Reducing Large Repositories

Learn how to reduce the size of large Drupal or WordPress site repositories for optimized performance and reliability on Pantheon.

Contributors: Alex Fornuto.

Tweet

 Caution

The content in this guide is advanced, and may not work in every case. For issues with cloning large repositories, you can simply clone the latest commit only using the depth flag:

git clone --depth 1 ssh://codeserver.dev.xxx@codeserver.dev.xxx.drush.in:2222/~/repository.git my-site

Repositories that exceed 2GB may experience failures or degraded performance when interacting with code via Git on Pantheon. We recommend reducing the repository size by removing objects that are no longer referenced using git prune in addition to optimizing via git gc. You may also want to review the repository for large files, then exclude them as needed.

 Note

Due to the use of Perl and the Bash shell, the following process is supported on Linux and Mac machines only. Windows users should work within a virtual machine.

If your default shell is something other than Bash (Zsh, for example), switch to a Bash environment before you continue.

Determine Repository File Size

You can output the size of your repository by running git count-objects -vH or du -sh .git/ from within the root directory of your site's codebase.

Prune and Optimize Large Repositories

  1. Clone the site's codebase, if you haven't already.

  2. Set the connection mode for each environment (excluding Test and Live) to git. You can do this with Terminus:

    for i in $(terminus env:list $SITENAME --format=list | grep -v 'test|live'); do terminus connection:set $SITENAME.$i git; done
  3. Navigate to the root directory of your site's codebase (e.g. cd site-name).

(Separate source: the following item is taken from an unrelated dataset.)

8.678], [-0.024, 12.011, 9.524], [0.045, 9.205, 9.776], [-3.961, 8.916, 9.925], [-4.603, 12.966, 10.084], [4.069, 8.693, 10.256], [-0.054, 4.432, 10.408], [-6.151, 6.338, 10.405], [-3.198, 11.053, 11.247], [-4.29, 15.078, 11.734], [-0.581, 13.037, 11.898], [-1.036, 1.905, 11.978], [-3.569, 7.164, 12.038], [-6.266, 11.842, 12.192], [0.159, 8.173, 12.182], [1.565, 5.814, 12.865], [-2.202, 4.256, 12.856], [-1.123, 10.63, 13.028], [-4.785, 9.417, 13.121], [-4.154, 12.682, 13.97], [1.958, 9.181, 14.137], [0.866, 2.263, 14.223], [-1.678, 7.468, 14.206], [-5.108, 5.835, 14.239], [-0.273, 4.827, 15.152], [0.662, 11.646, 15.23], [-5.45, 15.208, 15.237], [-2.887, 9.926, 15.286], [-6.43, 8.289, 15.233], [-1.877, 12.296, 15.882], [-5.339, 10.642, 15.964], [0.732, 7.113, 15.96], [-2.774, 5.401, 15.943], [-0.164, 0.203, 16.043], [-6.567, 13.073, 17.036], [-0.504, 9.58, 17.044], [-3.12, 14.754, 17.076], [-1.374, 2.69, 17.076], [-4.005, 7.877, 17.064], [-0.903, 6.028, 18.175], [-3.472, 11.21, 18.189], [2.551, 7.736, 18.217], [-4.355, 4.286, 18.168], [-6.938, 9.488, 18.205], [-2.131, 8.5, 19.284], [-4.735, 13.675, 19.29], [1.321, 10.228, 19.286], [-5.59, 6.768, 19.292], [0.465, 3.337, 19.283], [-4.601, 9.138, 19.991], [1.433, 5.678, 20.006], [-1.151, 10.862, 19.987], [-3.745, 16.039, 19.998], [-2.013, 3.961, 19.981], [-5.845, 11.611, 21.086], [0.202, 8.162, 21.084], [-2.388, 13.339, 21.074], [-0.667, 1.251, 21.074], [-3.252, 6.426, 21.078], [-0.165, 4.582, 22.223], [-2.768, 9.753, 22.222], [-5.346, 14.95, 22.23], [0.701, 11.491, 22.211], [-6.225, 8.027, 22.205]]}}, {"contact_face": "(021)", "contact_strains_percent": [0.8, -2.8], "area_angstrom2": 111.9, "formula": "As50Ge32In42Y41", "electron_barrier_eV": -0.79, "hole_barrier_eV": 1.03, "interface_energy_J_per_m2": -0.13, "rough_electron_barriers_at_the_semiconductors_upper_and_lower_faces_from_the_field_in_its_middle_eV": [-0.59, -0.98], "depth_of_the_deepest_atom_whose_bonding_differs_from_the_bulks_angstrom": 4.4, "k_mesh": [4, 2, 1], "largest_force_eV_per_angstrom": 0.099, "relaxation_settled": true, "thickest_mixed_layer_angstrom": 1.9, "contact_atoms": 73, "contact_atoms_over_3.6_angstrom_from_the_semiconductors": 54, "structure_from_the_learned_potential": {"lattice_angstrom": [[8.638, 0.0, 0.0], [0.0, 12.957, 0.0], [-2.166, -6.012, 38.462]], "species": ["Y", "Y", "Y", "Y", "Ge", "Ge", "Ge", "Ge", "Ge", "Ge", "Ge", "Ge", "Y", "Y", "Y", "Y", "Y", "Y", "Y", "Y", "As", "As", "As", "As", "As", "As", "As", "Y", "In", "In", "In", "In", "In", "In", "As", "As", "As", "As", "As", "As", "In", "In", "In", "In", "In", "In", "As", "As", "As", "As", "As", "As", "In", "In", "In", "In", "In", "In", "As", "As", "As", "As", "As", "As", "In", "In", "In", "In", "In", "In", "As", "As", "As", "As", "As", "As", "In", "In", "In", "In", "In", "In", "As", "As", "As", "As", "As", "As", "In", "In", "In", "In", "In", "In", "As", "As", "As", "As", "As", "As", "In", "In", "In", "In", "In", "In", "As", "As", "As", "As", "As", "As", "As", "Y", "Y", "Y", "Y", "Y", "Y", "Y", "Y", "Ge", "Ge", "Ge", "Ge", "Ge", "Ge", "Ge", "Ge", "Y", "Y", "Y", "Y", "Y", "Y", "Y", "Y", "Ge", "Ge", "Ge", "Ge", "Ge", "Ge", "Ge", "Ge", "Y", "Y", "Y", "Y", "Y", "Y", "Y", "Y", "Ge", "Ge", "Ge", "Ge", "Ge", "Ge", "Ge", "Ge", "Y", "Y", "Y", "Y"], "cartesian_positions_angstrom": [[8.632, 2.434, -15.265], [4.333, 2.433, -15.265], [2.164, 8.94, -15.235], [6.481, 8.924, -15.231], [2.161, 4.044, -14.093], [6.48, 4.081, -14.078], [4.32, 10.462, -13.866], [8.64, 10.463, -13.868], [2.165, 6.596, -13.496], [8.617, 0.135, -13.406], [4.346, 0.134, -13.404], [6.484, 6.599, -13.335], [2.162, 1.746, -12.293], [6.48, 1.732, -12.159], [4.358, 4.686, -12.107], [8.603, 4.686, -12.107], [4.269, 8.141, -12.043], [0.055, 8.144, -12.047], [2.162, 11.321, -12.04], [6.482, 11.178, -12.02], [2.161, 6.295, -10.909], [2.163, 3.768, -10.235], [2.158, 9.286, -10.184], [6.48, 8.956, -10.164], [6.481, 3.924, -10.152], [2.164, 0.287, -9.912], [6.484, 0.041, -9.914], [6.474, 6.447, -8.97], [0.126, 8.888, -8.512], [4.192, 8.89, -8.513], [0.092, 4.01, -8.49], [4.229, 4.009, -8.487], [4.317, 12.935, -8.489], [0.009, 12.936, -8.487], [4.318, 2.046, -6.829], [4.304, 6.458, -7.126], [4.315, 10.859, -6.85], [0.003, 2.049, -6.83], [0.017, 6.459, -7.127], [0.006, 10.859, -6.85], [6.478, 10.797, -5.344], [6.478, 2.16, -5.344], [6.478, 6.478, -5.344], [2.16, 10.797, -5.344], [2.16, 2.16, -5.344], [2.16, 6.478, -5.344], [6.478, 0.0, -3.818], [6.478, 4.319, -3.818], [6.478, 8.638, -3.818], [2.16, 0.0, -3.818], [2.16, 4.319, -3.818], [2.16, 8.638, -3.818], [0.0, 8.638, -2.29], [0.0, 0.0, -2.29], [0.0, 4.319, -2.29], [4.319, 8.638, -2.29], [4.319, 0.0, -2.29], [4.319, 4.319, -2.29], [0.0, 10.797, -0.764], [0.0, 2.16, -0.764], [0.0, 6.478, -0.764], [4.319, 10.797, -0.764], [4.319, 2.16, -0.764], [4.319, 6.478, -0.764], [2.16, 6.478, 0.764], [2.16, 10.797, 0.764], [2.16, 2.16, 0.764], [6.478, 6.478, 0.764], [6.478, 10.797, 0.764], [6.478, 2.16, 0.764], [2.16, 8.638, 2.29], [2.16, 0.0, 2.29], [2.16, 4.319, 2.29], [6.478, 8.638, 2.29], [6.478, 0.0, 2.29], [6.478, 4.319, 2.29], [4.319, 4.319, 3.818], [4.319, 8.638, 3.818], [4.319, 0.0, 3.818], [0.0, 4.319, 3.818], [0.0, 8.638, 3.818], [0.0, 0.0, 3.818], [4.319, 6.478, 5.344], [4.319, 10.797, 5.344], [4.319, 2.16, 5.344], [0.0, 6.478, 5.344], [0.0, 10.797, 5.344], [0.0, 2.16, 5.344], [6.478, 2.253, 6.83], [6.478, 6.391, 6.829], [6.478, 10.803, 6.826], [2.159, 2.169, 6.892], [2.158, 6.479, 6.89], [2.159, 10.806, 6.84], [6.479, 8.573, 8.242], [6.479, 0.073, 8.252], [2.16, 8.675, 8.412], [2.16, 12.933, 8.42], [6.478, 4.321, 8.537], [2.158, 4.324, 8.518], [8.569, 8.604, 9.806], [4.388, 8.602, 9.807], [4.389, 0.047, 9.818], [8.568, 0.043, 9.818], [4.306, 4.338, 10.09], [8.648, 4.339, 10.092], [5.255, 10.786, 11.225], [7.695, 10.785, 11.227], [4.324, 6.638, 11.62], [8.637, 6.64, 11.619], [4.312, 2.035, 11.635], [8.642, 2.033, 11.635], [2.159, 10.754, 12.383], [4.266, 12.575, 13.292], [0.052, 12.577, 13.293], [0.028, 9.063, 13.406], [4.294, 9.062, 13.406], [2.161, 6.101, 13.42], [6.48, 6.104, 13.426], [6.479, 2.621, 13.448], [2.16, 2.635, 13.465], [8.636, 4.23, 14.727], [4.322, 4.23, 14.727], [6.476, 10.647, 14.738], [2.159, 10.665, 14.866], [6.48, 0.287, 15.17], [2.162, 0.361, 15.284], [8.64, 6.736, 15.415], [4.319, 6.735, 15.416], [6.479, 8.371, 16.571], [2.16, 8.352, 16.59], [8.618, 1.884, 16.601], [4.341, 1.884, 16.602], [2.16, 4.838, 16.749], [6.479, 4.848, 16.751], [4.371, 11.367, 16.73], [8.585, 11.367, 16.728], [2.156, -0.022, 18.0], [6.478, 0.004, 18.069], [4.317, 6.475, 18.016], [8.637, 6.475, 18.015], [2.161, 2.532, 18.552], [6.48, 2.54, 18.564], [4.322, 9.036, 18.546], [-0.0, 9.037, 18.549], [2.158, 10.623, 19.82], [6.481, 10.623, 19.836], [4.317, 4.149, 19.839], [8.64, 4.148, 19.839], [2.157, 7.13, 19.962], [6.479, 7.128, 19.96], [4.314, 0.65, 19.971], [8.64, 0.655, 19.977], [2.157, 2.268, 21.249], [6.475, 2.272, 21.259], [4.316, 8.71, 21.24], [8.635, 8.719, 21.243], [2.16, 4.81, 21.768], [6.479, 4.81, 21.768], [4.317, 11.28, 21.759], [0.002, 11.303, 21.785], [2.188, 12.904, 23.045], [6.448, 12.905, 23.051], [4.317, 6.386, 23.07], [8.637, 6.396, 23.062]]}, "structure_relaxed_in_r2scan": {"lattice_angstrom": [[8.638, 0.0, 0.0], [0.0, 12.957, 0.0], [-2.164, -5.988, 38.493]], "species": ["Y", "Y", "Y", "Y", "Ge", "Ge", "Ge", "Ge", "Ge", "Ge", "Ge", "Ge", "Y", "Y", "Y", "Y", "Y", "Y", "Y", "Y", "As", "As", "As", "As", "As", "As", "As", "Y", "In", "In", "In", "In", "In", "In", "As", "As", "As", "As", "As", "As", "In", "In", "In", "In", "In", "In", "As", "As", "As", "As", "As", "As", "In", "In", "In", "In", "In", "In", "As", "As", "As", "As", "As", "As", "In", "In", "In", "In", "In", "In", "As", "As", "As", "As", "As", "As", "In", "In", "In", "In", "In",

  4. Create local copies of all remote branches:

    for BRANCH in `git branch -r | grep -vE "HEAD|master"`; do git branch --track ${BRANCH#origin/} $BRANCH; done
  5. Write all local branch names to the $BRANCHES variable, to be used in later steps:

    BRANCHES=$(for BRANCH in $(git branch --list | grep -v master); do echo "${BRANCH}"; done; echo master)
  6. Generate a list of large files existing on any branch, then write output to ../large_files.txt:

    git rev-list $BRANCHES -- | while read rev; do git ls-tree -lr $rev | cut -c54- | grep -v '^ '; done | sort -u | perl -e '
    while (<>) {
      chomp;
      @stuff=split("\t");
      $sums{$stuff[1]} += $stuff[0];
    }
    print "$sums{$_} $_\n" for (keys %sums);
    ' | sort -rn > ../large_files.txt

    This may take several minutes to complete.

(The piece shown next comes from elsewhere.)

0.7285, 0.3846, 0.5926], ["Ta", 0.7721, 0.9972, 0.5895], ["Ta", 0.2015, 0.9755, 0.5958], ["O", 0.4798, 0.4009, 0.7751], ["O", 0.2822, 0.3904, 0.7215], ["Ta", 0.225, 0.7473, 0.775], ["O", 0.6493, 0.3091, 0.8351], ["O", 0.2397, 0.5724, 0.7841], ["Ta", 0.8875, 0.2476, 0.6831], ["O", 0.9831, 0.0041, 0.7295], ["O", 0.218, 0.7553, 0.4861], ["Ta", 0.4562, 0.4163, 0.7204], ["Ta", 0.5945, 0.1958, 0.6555], ["O", 0.6753, 0.7598, 0.4687], ["O", 0.2841, 0.0926, 0.9554], ["O", 0.8108, 0.8675, 0.8768], ["O", 0.1595, 0.4341, 0.8458], ["O", 0.7362, 0.1024, 0.786], ["O", 0.8923, 0.0856, 0.5598], ["O", 0.8868, 0.9183, 0.7998], ["O", 0.7523, 0.0148, 0.951], ["Ta", 0.3055, 0.8889, 0.5011], ["O", 0.0737, 0.7309, 0.9539], ["O", 0.0814, 0.5665, 0.4621], ["O", 0.7417, 0.9345, 0.5341], ["O", 0.1905, 0.8592, 0.8969], ["O", 0.2434, 0.5979, 0.896], ["O", 0.3283, 0.2443, 0.9047], ["O", 0.418, 0.5817, 0.5638], ["Ta", 0.282, 0.5432, 0.8408], ["O", 0.3377, 0.0439, 0.8691], ["O", 0.8496, 0.8292, 0.7054], ["Ta", 0.6311, 0.1314, 0.8294], ["Ta", 0.8709, 0.4961, 0.8889], ["O", 0.9197, 0.368, 0.8559], ["Ta", 0.2949, 0.8879, 0.8542], ["O", 0.667, 0.6107, 0.9896], ["O", 0.2339, 0.7162, 0.8371], ["O", 0.7188, 0.195, 0.6909], ["O", 0.8258, 0.6109, 0.8549], ["O", 0.53, 0.5044, 0.4792], ["Ta", 0.4408, 0.1008, 0.9243], ["O", 0.285, 0.0579, 0.5054], ["O", 0.3453, 0.9124, 0.6145], ["O", 0.0627, 0.7584, 0.7679], ["O", 0.0077, 0.5601, 0.905], ["O", 0.63, 0.7174, 0.546], ["O", 0.2725, 0.7524, 0.7196], ["Ta", 0.7152, 0.5834, 0.7423], ["Ta", 0.9126, 0.1935, 0.5181], ["O", 0.6796, 0.7618, 0.8213], ["O", 0.5753, 0.9873, 0.4742], ["O", 0.0867, 0.9549, 0.6337], ["O", 0.8229, 0.3185, 0.5521], ["O", 0.884, 0.8575, 0.9844], ["O", 0.2012, 0.243, 0.4681], ["O", 0.3414, 0.3315, 0.9893], ["O", 0.8487, 0.684, 0.7746], ["O", 0.5996, 0.5323, 0.8775], ["O", 0.4383, 0.8124, 0.8633], ["O", 0.5894, 0.3191, 0.6166], ["Ta", 0.9007, 0.0762, 0.7742], ["O", 0.6198, 0.9174, 0.5984], ["O", 0.7478, 0.1208, 0.8751], ["Ta", 0.6186, 0.859, 0.509], ["O", 0.9383, 0.1117, 0.6619], ["O", 0.824, 0.3457, 0.6384], ["O", 0.8952, 0.363, 0.9814], ["O", 0.4486, 0.5935, 0.8312], ["O", 0.5211, 0.7182, 0.6255], ["Ta", 0.4284, 0.4646, 0.523], ["O", 0.2986, 0.5312, 0.4965], ["Ta", 0.9562, 0.7041, 0.7245], ["O", 0.5267, 0.4336, 0.9524], ["O", 0.6053, 0.9768, 0.8464], ["O", 0.5402, 0.9729, 0.9221], ["O", 0.0731, 0.571, 0.7201], ["O", 0.4734, 0.1621, 0.8052], ["O", 0.9883, 0.1507, 0.8141], ["O", 0.8913, 0.2147, 0.7398], ["O", 0.8468, 0.5812, 0.7067], ["Ta", 0.2248, 0.208, 0.523], ["O", 0.4474, 0.8521, 0.5259], ["O", 0.6271, 0.4634, 0.7171], ["O", 0.484, 0.8638, 0.6913], ["O", 0.7706, 0.4998, 0.937], ["O", 0.6154, 0.7027, 0.7302], ["O", 0.3918, 0.3568, 0.4426], ["Ta", 0.5607, 0.4413, 0.827], ["O", 0.3914, 0.3869, 0.845], ["Ta", 0.9594, 0.9291, 0.677], ["Ta", 0.5934, 0.5828, 0.941], ["O", 0.6707, 0.5242, 0.7954], ["O", 0.7215, 0.5487, 0.6047], ["O", 0.1694, 0.4139, 0.9536], ["O", 0.5237, 0.1871, 0.9628], ["O", 0.9841, 0.0836, 0.4803], ["O", 0.0936, 0.2443, 0.8927], ["O", 0.4824, 0.281, 0.6886], ["O", 0.2164, 0.2147, 0.8225], ["O", 0.8533, 0.915, 0.6288], ["O", 0.065, 0.2567, 0.5315], ["Ta", 0.1873, 0.2548, 0.9386], ["O", 0.7813, 0.2131, 0.4812], ["O", 0.6348, 0.7306, 0.9059], ["O", 0.9079, 0.3811, 0.4502], ["O", 0.7064, 0.13, 0.6112], ["O", 0.186, 0.8913, 0.549], ["O", 0.3722, 0.8915, 0.9835], ["Ta", 0.063, 0.2948, 0.8353], ["O", 0.0335, 0.339, 0.6919], ["O", 0.0812, 0.1863, 0.9764], ["O", 0.0629, 0.3628, 0.7794], ["O", 0.5164, 0.1773, 0.8794], ["O", 0.2408, 0.9053, 0.8004], ["O", 0.5874, 0.451, 0.5547], ["Ta", 0.4425, 0.7308, 0.7229], ["Ta", 0.8582, 0.778, 0.8285], ["Ta", 0.5766, 0.6154, 0.5834], ["O", 0.4169, 0.756, 0.7769], ["Ta", 0.4965, 0.8884, 0.6348], ["Ta", 0.3648, 0.2152, 0.845], ["O", 0.2169, 0.13, 0.5789]]}, "definitions": "The barrier for holes is the channel's valence edge less the insulator's, and that for electrons is the insulator's conduction edge less the channel's. By our own rule, the glass's valence edge passes over one filled level for every 20 anions, which in oxides usually puts it 0.2 to 0.7 eV under the highest, and with nitrogen can put it further. Its conduction edge passes over up to as many empty levels that are spread over fewer than ten atoms.", "run_times": ["r²SCAN and HSE06 on the channel's crystal in our DFT code (8 atoms): 44 s on 16 vCPUs (Intel Xeon).", "melt, quench and vibrations of the glass with PET-MAD, 6 runs (98 atoms): 900 to 1,981 s each on 4 vCPUs (AMD EPYC, Intel Xeon).", "r²SCAN relaxation of the glass in our DFT code, 6 runs (98 atoms): 135 to 507 s each on 16 vCPUs (AMD EPYC, Intel Xeon).", "levels of the glass in our DFT code, once with HSE06 and twice with dielectric-dependent PBE0, 6 runs (98 atoms): 205 to 414 s each on 16 vCPUs (AMD EPYC).", "melt and quench of the insulator on the channel with PET-MAD, 10 runs (223 atoms): 546 to 2,212 s each on 16 vCPUs (AMD EPYC, Intel Xeon).", "r²SCAN relaxation of the stack in our DFT code, 10 runs (223 atoms): 285 to 540 s each on 16 vCPUs (AMD EPYC, Intel Xeon)."]}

  7. Review patterns that occur within large_files.txt and determine what should be excluded. Patterns may be a path to a single file, the path of a directory by name, or an expandable path.

    Example Patterns:

    • Single file name: myfile.txt
    • Directory. This will also match on all files under that directory: my_directory
    • Expandable path pattern that matches all SQL files within my_directory: my_directory\/*.sql
  8. Filter out files and directories according to problematic patterns. In the example below, replace my_directory\/*.sql myfile.txt with the patterns you want to filter for:

    git filter-branch --force --index-filter 'git rm -rf --cached --ignore-unmatch my_directory\/*.sql myfile.txt' --prune-empty --tag-name-filter cat -- --all

    This may take hours to complete.

  9. Push your local changes to Pantheon:

    git push origin --force --all
    git push origin --force --tags

    In some scenarios, git push origin --force --tags may throw an error. Note that the following type of message is not an error:

    remote: PANTHEON NOTICE:
    remote: 
    remote: The creation of tag "pantheon_test_9" has triggered a deployment of code on test.
    remote: 

    The current workaround is to delete the tags remotely using git push origin :refs/tags/[tag]

  10. Recover local disk space and optimize your local repository with the following:

    git for-each-ref --format='delete %(refname)' refs/original | git update-ref --stdin
    git reflog expire --expire=now --all
    git gc --prune=now